> [Exercise objective]
The required output is the lines below from the line containing "ScPTe [Pnma] by" to the line containing "-2.71 eV per atom", inclusive, retyped exactly. No other lines belong in it.

> [Extracted data]
----------
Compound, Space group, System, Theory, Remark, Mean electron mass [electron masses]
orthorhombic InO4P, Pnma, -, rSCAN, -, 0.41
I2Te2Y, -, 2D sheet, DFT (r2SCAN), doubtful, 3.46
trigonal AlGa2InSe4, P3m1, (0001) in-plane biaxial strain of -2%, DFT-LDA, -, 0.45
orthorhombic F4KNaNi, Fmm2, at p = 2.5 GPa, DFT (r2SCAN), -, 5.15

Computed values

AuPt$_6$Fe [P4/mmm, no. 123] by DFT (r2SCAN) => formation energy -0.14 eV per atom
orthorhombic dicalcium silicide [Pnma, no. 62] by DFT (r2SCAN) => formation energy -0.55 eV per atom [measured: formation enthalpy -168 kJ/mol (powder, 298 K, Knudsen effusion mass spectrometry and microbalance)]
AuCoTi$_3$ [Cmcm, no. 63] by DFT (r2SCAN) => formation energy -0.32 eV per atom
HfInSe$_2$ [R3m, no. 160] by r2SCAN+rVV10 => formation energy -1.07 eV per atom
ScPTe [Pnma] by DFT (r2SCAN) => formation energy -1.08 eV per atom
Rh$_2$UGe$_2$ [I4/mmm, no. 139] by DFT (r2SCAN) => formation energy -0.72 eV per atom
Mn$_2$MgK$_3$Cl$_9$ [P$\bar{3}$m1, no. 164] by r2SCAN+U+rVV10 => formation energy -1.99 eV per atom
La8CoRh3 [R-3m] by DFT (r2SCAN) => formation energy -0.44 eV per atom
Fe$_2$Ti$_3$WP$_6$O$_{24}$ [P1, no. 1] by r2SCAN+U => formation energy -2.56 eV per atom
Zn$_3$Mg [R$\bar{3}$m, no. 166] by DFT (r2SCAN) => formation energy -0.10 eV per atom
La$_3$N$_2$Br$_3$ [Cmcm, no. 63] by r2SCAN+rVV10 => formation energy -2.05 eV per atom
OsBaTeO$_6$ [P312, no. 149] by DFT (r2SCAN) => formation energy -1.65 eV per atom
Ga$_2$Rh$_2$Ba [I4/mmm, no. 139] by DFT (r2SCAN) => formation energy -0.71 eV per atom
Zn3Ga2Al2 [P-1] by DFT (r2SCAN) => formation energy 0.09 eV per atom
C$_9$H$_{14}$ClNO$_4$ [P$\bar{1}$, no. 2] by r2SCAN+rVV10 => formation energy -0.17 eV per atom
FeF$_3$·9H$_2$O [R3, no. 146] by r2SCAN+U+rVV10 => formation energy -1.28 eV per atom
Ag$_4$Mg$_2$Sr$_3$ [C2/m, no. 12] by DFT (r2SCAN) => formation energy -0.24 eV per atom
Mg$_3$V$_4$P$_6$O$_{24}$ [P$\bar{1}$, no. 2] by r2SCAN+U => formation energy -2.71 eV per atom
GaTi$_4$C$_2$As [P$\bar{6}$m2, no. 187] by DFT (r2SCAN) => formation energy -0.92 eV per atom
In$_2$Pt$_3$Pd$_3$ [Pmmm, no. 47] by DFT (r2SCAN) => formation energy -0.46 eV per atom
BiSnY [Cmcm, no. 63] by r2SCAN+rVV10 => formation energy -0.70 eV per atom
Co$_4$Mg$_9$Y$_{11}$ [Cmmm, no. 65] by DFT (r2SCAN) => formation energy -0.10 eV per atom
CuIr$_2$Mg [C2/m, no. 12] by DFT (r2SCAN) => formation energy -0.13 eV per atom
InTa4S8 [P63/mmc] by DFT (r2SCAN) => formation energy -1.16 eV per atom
----------
> [Response box]
ScPTe [Pnma] by DFT (r2SCAN) => formation energy -1.08 eV per atom
Rh$_2$UGe$_2$ [I4/mmm, no. 139] by DFT (r2SCAN) => formation energy -0.72 eV per atom
Mn$_2$MgK$_3$Cl$_9$ [P$\bar{3}$m1, no. 164] by r2SCAN+U+rVV10 => formation energy -1.99 eV per atom
La8CoRh3 [R-3m] by DFT (r2SCAN) => formation energy -0.44 eV per atom
Fe$_2$Ti$_3$WP$_6$O$_{24}$ [P1, no. 1] by r2SCAN+U => formation energy -2.56 eV per atom
Zn$_3$Mg [R$\bar{3}$m, no. 166] by DFT (r2SCAN) => formation energy -0.10 eV per atom
La$_3$N$_2$Br$_3$ [Cmcm, no. 63] by r2SCAN+rVV10 => formation energy -2.05 eV per atom
OsBaTeO$_6$ [P312, no. 149] by DFT (r2SCAN) => formation energy -1.65 eV per atom
Ga$_2$Rh$_2$Ba [I4/mmm, no. 139] by DFT (r2SCAN) => formation energy -0.71 eV per atom
Zn3Ga2Al2 [P-1] by DFT (r2SCAN) => formation energy 0.09 eV per atom
C$_9$H$_{14}$ClNO$_4$ [P$\bar{1}$, no. 2] by r2SCAN+rVV10 => formation energy -0.17 eV per atom
FeF$_3$·9H$_2$O [R3, no. 146] by r2SCAN+U+rVV10 => formation energy -1.28 eV per atom
Ag$_4$Mg$_2$Sr$_3$ [C2/m, no. 12] by DFT (r2SCAN) => formation energy -0.24 eV per atom
Mg$_3$V$_4$P$_6$O$_{24}$ [P$\bar{1}$, no. 2] by r2SCAN+U => formation energy -2.71 eV per atom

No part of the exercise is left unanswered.